In presenting his sentence, Johnson said Aldridge was a “modern-day jezebel” saying, “It is tempting to want to sentence you for the entire 30 years, but I don’t believe that will be justice in this case, even after the pain you have caused.”
Adridge stayed in the news during the time between her arrest and her sentencing, as she was in and out of jail for violating numerous restrictions while in jail and under house arrest, including getting pregnant while in jail.
A trio of juveniles face criminal charges for burglary and vandalism for what was determined to be more than $200,000 worth of damage they caused when they vandalized Vidalia Junior High School.
All three juveniles were under the age of 12 when they committed the crimes.
The juveniles spray-painted walls and hallways, damaged projectors and computers and ransacked classrooms.
Vidalia Police Chief Joey Merrill said the three were caught on camera breaking in and removing items.
Long-time Sixth District Circuit Court Judge Lillie Blackmon Sanders withdrew from race for that position. Sanders had served as Circuit Court Judge since 1989. Carmen Brooks Drake was elected to fill Sanders’ seat, handily defeating Sanders’ sister, Roberta Blackmon, in a runoff election.

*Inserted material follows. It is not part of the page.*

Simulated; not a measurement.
{"formula": "CsCuFe2Br8", "space_group": "C2/m", "property": "refractive index and optical absorption", "method": {"name": "r²SCAN+U+rVV10 by independent particles, moved to HSE06's gap, without excitons, local fields, phonons or spin–orbit coupling", "program": "dft", "known_error": "We have no test on magnets, and in our tests on 54 other crystals with direct gaps over 1.2 eV, it missed the refractive index measured below the gap by 3% on average."}, "notes": ["The onsets share the error of HSE06's gap. In our tests on 44 magnetic insulators of 3d metals, HSE06 missed the measured gap, mostly an edge of absorption, by 0.7 eV on average, and was usually too wide.", "The remaining notes are on the crystal's structure and ground state.", "r²SCAN binds monovalent Cu in halides too weakly against divalent Cu and the metal, by 0.3 to 0.5 eV for each Cu atom in our tests against measurement. So it makes the real CuCl, CuBr and CuI unstable, and halides with less Cu too stable.", "In our tests on five chlorides and bromides, the gap in r²SCAN with a U was up to 1.5 eV too narrow.", "r²SCAN+U+rVV10 can choose the wrong magnetic order, or give one to a crystal that really has none."], "caution": "Some of these results are doubtful; see the notes after them.", "structure": {"cell": {"a": 10.623, "b": 7.479, "c": 9.894, "beta": 101.62}, "sites": [["Cs", "2a", 0, 0, 0], ["Cu", "2c", 0, 0, 0.5], ["Fe", "4i", 0.3977, 0, 0.7037], ["Br", "4i", 0.2371, 0, 0.5005], ["Br", "4i", 0.325, 0, 0.9136], ["Br", "8j", 0.035, 0.2503, 0.6982]], "relaxed_in": "r²SCAN+U+rVV10 (U = 2.5 eV on Fe)", "starting_structure": "a calculated one from the Alexandria database"}, "values": {"refractive_index_at_long_wavelengths": 2.12, "electronic_permittivity": 4.49, "refractive_index_at_589_nm": 2.72, "refractive_index_at_589_nm_by_polarisation": {"at 28° from c": 2.22, "along b": 3.02, "at 39° from a": 3.1}, "birefringence_at_long_wavelengths": 0.169, "birefringence_at_589_nm": 0.883, "abbe_number": null, "onset_of_direct_absorption_at_1_per_μm_eV": 1.85, "onset_above_band_gap_eV": 0.04, "onset_of_direct_absorption_at_10_per_μm_eV": 1.97, "direct_absorption_at_589_nm_per_μm": 22, "efficiency_of_an_ideal_solar_cell_0.5_μm_thick_by_direct_absorption_percent": 25.2}, "ground_state": {"method": "r²SCAN+U+rVV10", "program": "dft", "energy_above_hull_meV_per_atom": 79, "magnetic_order": "antiferromagnetic"}, "notes_on_the_results": {"notes": ["Every transition is moved up by 1.03 eV, which makes the least direct gap 1.85 eV, as in HSE06. The band gap in HSE06 is 1.82 eV, and without phonons nothing is absorbed between the two.", "The transition across r²SCAN+U+rVV10's least direct gap is weak: its Kane energy 2|p|²/m is 0.05 eV, as a mean over polarisations. No transition at that point up to 3.0 eV higher has a mean Kane energy of 1 eV.", "Some polarisation reaches 1 per μm at 1.85 eV, and at 2.00 eV all of them do, a spread of 0.14 eV. The first polarisation lies at 37° from a and the last at 33° from c, 74° apart.", "Up to 9 eV, the mean ε₂, smoothed by 0.1 eV, has peaks of 6.6 at 2.2 eV, 2.5 at 4.0 eV and 1.4 at 5.5 eV.", "Light of 589 nm lies above the direct gap, so the index there is the real part of a complex one, which we haven't tested and which can change fast with the wavelength. The mean index doesn't rise from 656 nm to 486, where it is 2.85 and 1.49, so it has no Abbe number.", "Sunlight (AM1.5G) offers 19.2 mA/cm² above the band gap of 1.82 eV, of which a film 500 nm thick on a mirror, with no reflection at its front, absorbs 18.1. With only the radiative loss of a perfect absorber with that gap, a film's efficiency would be 25.2%. That is as uncertain as the absorption near the edge.", "The shift exceeds the gap that it corrects, so the strength of the absorption near the edge is uncertain. Where that absorption is strong, the index is uncertain too, even at long wavelengths. In a magnet one shift for all transitions is crude, and those within an ion's own shell, which colour many such crystals, are missing."]}, "run_times": {"this_property": ["HSE06 single point with band energies (24 atoms, 12 k-points, bands at 8 k-points, spin-polarised): 88 s on 32 vCPUs (Intel Xeon).", "r²SCAN+U+rVV10 single point with independent-particle optics (24 atoms, 54 k-points, 269 bands, k·p interpolation between the k-points, spin-polarised): 5.9 min on 16 vCPUs (Intel Xeon).", "r²SCAN+U+rVV10 single point with independent-particle optics (24 atoms, 54 k-points, 1 k-point for the optics, 59 empty bands, spin-polarised): 2.4 min on 16 vCPUs (Intel Xeon).", "Together these used 3.0 vCPU-hours."]}}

Drake was sworn in on Thursday, Dec. 29.
Also in July, Coca-Cola announced it would close the Natchez Coca-Cola Bottling Co. here in 2024. Coca-Cola has not been bottled in Natchez in many years, and the facility has been used for distribution. That will come to an end by 2024.
The entire Miss-Lou community suffered a blow when Rosco on the Radio, Dave Kimbro, the beloved voice of Natchez radio, died after battling an illness.
Kimbro began working at WQNZ radio as a young man in 1970, broadcasting football games. After stints at other stations, Kimbro returned in 1990 to his Listen Up Y’all Media family and except for a brief and failed attempt at retirement, he was the voice of the radio station.
Ron Miller, who for 30 years was the driving force behind the Historic Natchez Foundation and historic preservation in Natchez, died unexpectedly.
Miller became the foundation’s first executive director in 1979.
Miller moved to Natchez in 1973 to work for the Department of Archives and History and preserve Jefferson College, said Carter Burns, who is executive director of the foundation today, and who said Miller was his mentor.
During the same month, J.T. Robinson, owner of the home of the late Nellie Jackson, long-time Natchez madam, defended his efforts to preserve that home after the Natchez Preservation Commission said it was being demolished a little at a time because of neglect.
Robinson called out the preservation commission by erecting a large sign in front of the home.
The Loy family sold The Markets to an Arkansas-based company, Harps Food Stores. The deal finalized in early December.
The late Harley Loy founded the grocery stores in 1969 with a single story when he took over Lewis’s grocery in Natchez. Barry Loy, president of Supermarket Operations, and his family had grown the company to seven stores.
The Loys had several suitors who wanted to buy their company, but chose Harps Food Stores, they said, because that employee-owned company shares the same values as the Loys have used to operate their business for more than 50 years.
The city and county received a windfall of $1.9 million in grant funds to completely fund the project to raise Silver Street and construct a riverboat docking facility and fund Phase 2 of the Morgantown road project.
“What has happened today for the City of Natchez is truly historic,” said Natchez Mayor Dan Gibson. “We did not get just one grant, but two, and 100 percent of the funds we requested, which fully funds both projects.”
The former owner of the Noah’s Ark Christian Childcare in Vidalia, Lysa Richardson, and her workers, Bridget Delaughter, Julianne Perales and Taylor Ragonesi, were sentenced in September.
Richardson received an original sentence of seven years in prison. Perales received 12 years in prison and Delaughter received 12 years in prison.
Ragonesi, who was pregnant at the time of her sentencing, was ordered to serve three years of supervised probation.
Richardson filed for a new sentencing. However, that resulted in an increase in her sentence from seven years to nine years.